A time honored Lasallian tradition that is also observed in its Brother school SJII Singapore, the programme prepares the school’s IBDP students as Senior Lasallian Student Leaders to serve the school’s community and the needy public on their return from the camp. An exciting development this year was the involvement of both scholars and non-scholars in a group of 17 incoming Year 12 students in the camp this time. Whilst on the trip, students had sessions in which they learned about the history of the Lasallian movement and the values that it stands for, as well as the story of its founder Saint John-Baptiste de la Salle. In addition to this, they also had opportunities to actively serve the less fortunate in the Philippines through the planning and implementation of mini service projects. This then prepares them to initiate and carry out similar service projects for those in need closer to home back in Malaysia.
Most of the IBDP students who attended the camp had never met each other before, nor had they been to the Philippines which made the camp very special. Whilst on the camp, the students visited three different Lasallian schools: La Salle Green Hills School and De La Salle Santiago Zobel School in Metro Manila as well as Jaime Hilario Integrated School-La Salle, near Bagac on the western coast of the Philippines.

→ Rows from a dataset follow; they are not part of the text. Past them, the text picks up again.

Simulation summary

Ru2Al3 in #139, at the lattice parameters of W2Al3 | PBE | DOS within ~0.2 eV of EF 0.319 states/eV per atom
Simulation summary

amorphous Si3N4 with 4.3 NH2 and 4.3 NH per nm², reaction Ru(tmm)(CO)3 → Ru(tmm)(CO)2* + CO (Ru(tmm)(CO)3 = tricarbonyl(trimethylenemethane)ruthenium) at a full inhibitor layer of butanoic acid (bound by nPrCOOH + NH2* → C4H7O2* + NH3; 4.3 per nm²), less one molecule per cell,, 1.16 nm² cell | r2SCAN+rVV10 (remark: one patch of a glass that a learned potential made; the slab has a lower form) | Ru–N distance of the forming or breaking bond in the activated complex: 2.86 Å | Ru–C distance of the forming or breaking bond in the activated complex: 2.82 Å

Computed values

[PET-OMat-S (machine-learned potential)] rhombohedral ClIn2P (space group R-3m): lowest zone-center optical phonon frequency (negative if imaginary) = -132.3 cm-1
[GGA-PBEsol] LiAg2Cd (space group Fm-3m): lowest zone-center optical phonon frequency (negative if imaginary) = 94.87 cm-1
[GGA-PBE] monoclinic O3SnZn (space group P2/c), (001) in-plane biaxial strain of -2%: lowest zone-center optical phonon frequency (negative if imaginary) = 52.06 cm-1
[SevenNet-0 (machine-learned potential)] rhombohedral Bi2FeO6Sn (space group R3): lowest zone-center optical phonon frequency (negative if imaginary) = 75.13 cm-1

compound, case, theory, remark, result
clean silicon (001) surface with a 2×1 reconstruction, "reaction GeH4(g) → GeH3* + H* (dissociative adsorption) at the two atoms of one dimer (bare Si and bare Si), 2.36 nm² slab cell", rev-vdW-DF2//r2SCAN+rVV10, not checked against measurements, reactant adsorption energy (negative if bound) -0.40 eV; energy change on going from the separated reactants to the product -2.13 eV
OH-terminated amorphous SiO2 (4.1 OH/nm²), "reaction O-H* + SiMe3(OMe) → O-SiMe3* + MeOH (first ligand exchange), 1.45 nm² slab cell", ωB97M-V//r2SCAN+rVV10 with a CCSD(T) cluster correction, not checked against measurements; one patch of a glass that a learned potential made, "reactant adsorption energy (negative if bound) -1.09 eV; energy change on going from the separated reactants to the separated products -0.51 eV; energy of reaction from isolated reactants to adsorbed products, before any product desorbs -0.88 eV; desorption energy of the volatile product 0.37 eV"
"stepped Si(001)-(2×1) with rebonded SB steps, H-terminated except at the reaction site", "reaction SiH4(g) → SiH3* + H* (dissociative adsorption) at two neighbouring rebonded atoms at a step's foot (bare Ge and bare Ge), 4.73 nm² slab cell", r2SCAN+rVV10, not checked against measurements, reactant adsorption energy (negative if bound) -0.27 eV; energy change on going from the separated reactants to the product -1.97 eV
CaZr0.5V0.5O3 (space group Pnma, No. 62), substitutionally disordered alloy | r2SCAN+U | average sphere-integrated spin moment magnitude per V atom: 0.77 Bohr magnetons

{"formula": "NbSTe", "sg": "R3m", "case": "constrained to the ReSTe lattice", "xc": "rev-vdW-DF2", "density of electronic states g(E) within roughly 0.2 eV on either side of the Fermi level [states/eV per atom]": 1.669, "average band velocity magnitude at EF [10⁵ m/s]": 1.541}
Calculated properties

MnSbO2At in P21/m, monoclinic by r2SCAN meta-GGA -> site-averaged Mn spin moment (incl. induced contributions) 4.95 μB
FeO in C2/m by r2SCAN meta-GGA -> site-averaged Fe spin moment (incl. induced contributions) 3.86 μB
CdMnAl4Se8 (cadmium manganese aluminum selenide) in P-4, tetragonal by r²SCAN+rVV10 -> site-averaged Mn spin moment (incl. induced contributions) 5 μB
La2Fe2Si2N in C2/m, monoclinic by r2SCAN meta-GGA -> site-averaged Fe spin moment (incl. induced contributions) 2.07 μB
TiV2Se4 (titanium vanadium selenide) in C2/m, monoclinic by r2SCAN meta-GGA -> site-averaged V spin moment (incl. induced contributions) 2.33 μB
NiCr2S4 in C2/m by r2SCAN meta-GGA -> site-averaged Ni spin moment (incl. induced contributions) 1.67 μB, site-averaged Cr spin moment (incl. induced contributions) 2.8 μB
Zr4CoZn intermetallic in P4/mcc, tetragonal by r2SCAN meta-GGA -> site-averaged Co spin moment (incl. induced contributions) 0.51 μB
GeVSe3 in P-1, triclinic by r²SCAN+rVV10 -> site-averaged V spin moment (incl. induced contributions) 2 μB
ScMnAl5 intermetallic in P4/mmm, tetragonal by r2SCAN meta-GGA (remark: With all its spins parallel, the crystal lies 12 meV per spin above this order in r2SCAN, which is far less than in the model. So its spins don't follow the model, and none of these values can be relied on) -> site-averaged Mn spin moment (incl. induced contributions) 2.36 μB
YScAs in I4/mmm by r2SCAN meta-GGA -> site-averaged Sc spin moment (incl. induced contributions) 1.29 μB
Mg2CoBr6 (magnesium cobalt bromide) in P-31m, trigonal by r²SCAN+U+rVV10 -> site-averaged Co spin moment (incl. induced contributions) 3 μB
RbTlMnBr6 (rubidium thallium manganese bromide) in P-31c, trigonal by r²SCAN+U+rVV10 -> site-averaged Mn spin moment (incl. induced contributions) 3 μB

Computed values

Compound	Symmetry	Method	Result
Co4CuGa9Ge2	P2	rev-vdW-DF2	calculated density 7.20 g/cc; signed distance to the hull of all other phases (positive above) 32 meV/atom; DOS at E_F 0.33 per eV per atom
Li4RhIrPd8Ag6In12	F-43m	rev-vdW-DF2	calculated density 9.55 g/cc; signed distance to the hull of all other phases (positive above) 47 meV/atom; DOS at E_F 0.30 per eV per atom
Ge9Se16F4	I-4	r²SCAN+rVV10	calculated density 4.24 g/cc; signed distance to the hull of all other phases (positive above) 28 meV/atom; atomisation energy per atom 3.54 eV/atom
Cd3ZnTe4	P-43m	r²SCAN+rVV10	calculated density 5.77 g/cc; signed distance to the hull of all other phases (positive above) 8 meV/atom; atomisation energy per atom 2.47 eV/atom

Computed values

orthorhombic PbGa2O4 in Ama2, #40
functional: r2SCAN+rVV10 with the gap of HSE06, with independent particles
film's extinction coefficient k at 248 nm: 0.26
film's refractive index n at 248 nm: 2.64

Computed values

* Ba2SrIn2 [P-3m1, trigonal]: r2SCAN colour CIELAB (L*) 80, colour CIELAB (a*) -5, colour CIELAB (b*) 6, colour CIELAB (C*) 8
* Ba3Pd3Au2 [Cmcm, orthorhombic]: r2SCAN colour CIELAB (L*) 70, colour CIELAB (a*) -1, colour CIELAB (b*) 1, colour CIELAB (C*) 2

Each of these schools brought different experiences for the students and through the interactions with a variety of Lasallians, this allowed the students to develop a deeper and more complex understanding of the three core values associated with the Lasallian movement which is faith, community and service.
At Jaime Hilario Integrated School-La Salle, they interacted with other Filipino students through a variety of means. These included class immersions on the first day there in which they were assigned a class teacher to shadow for the day. Through this experience, they supported other students in their learning and found out what it was like to be a teacher in the school. The students also had the chance to plan and deliver some sessions of their own which involved singing a song and carrying out games with the Filipino students culminating in them learning each other’s languages. Many of the families the students met also gave up their own humble sleeping quarters for them, which gave the students a strong understanding of the Lasallian values in action.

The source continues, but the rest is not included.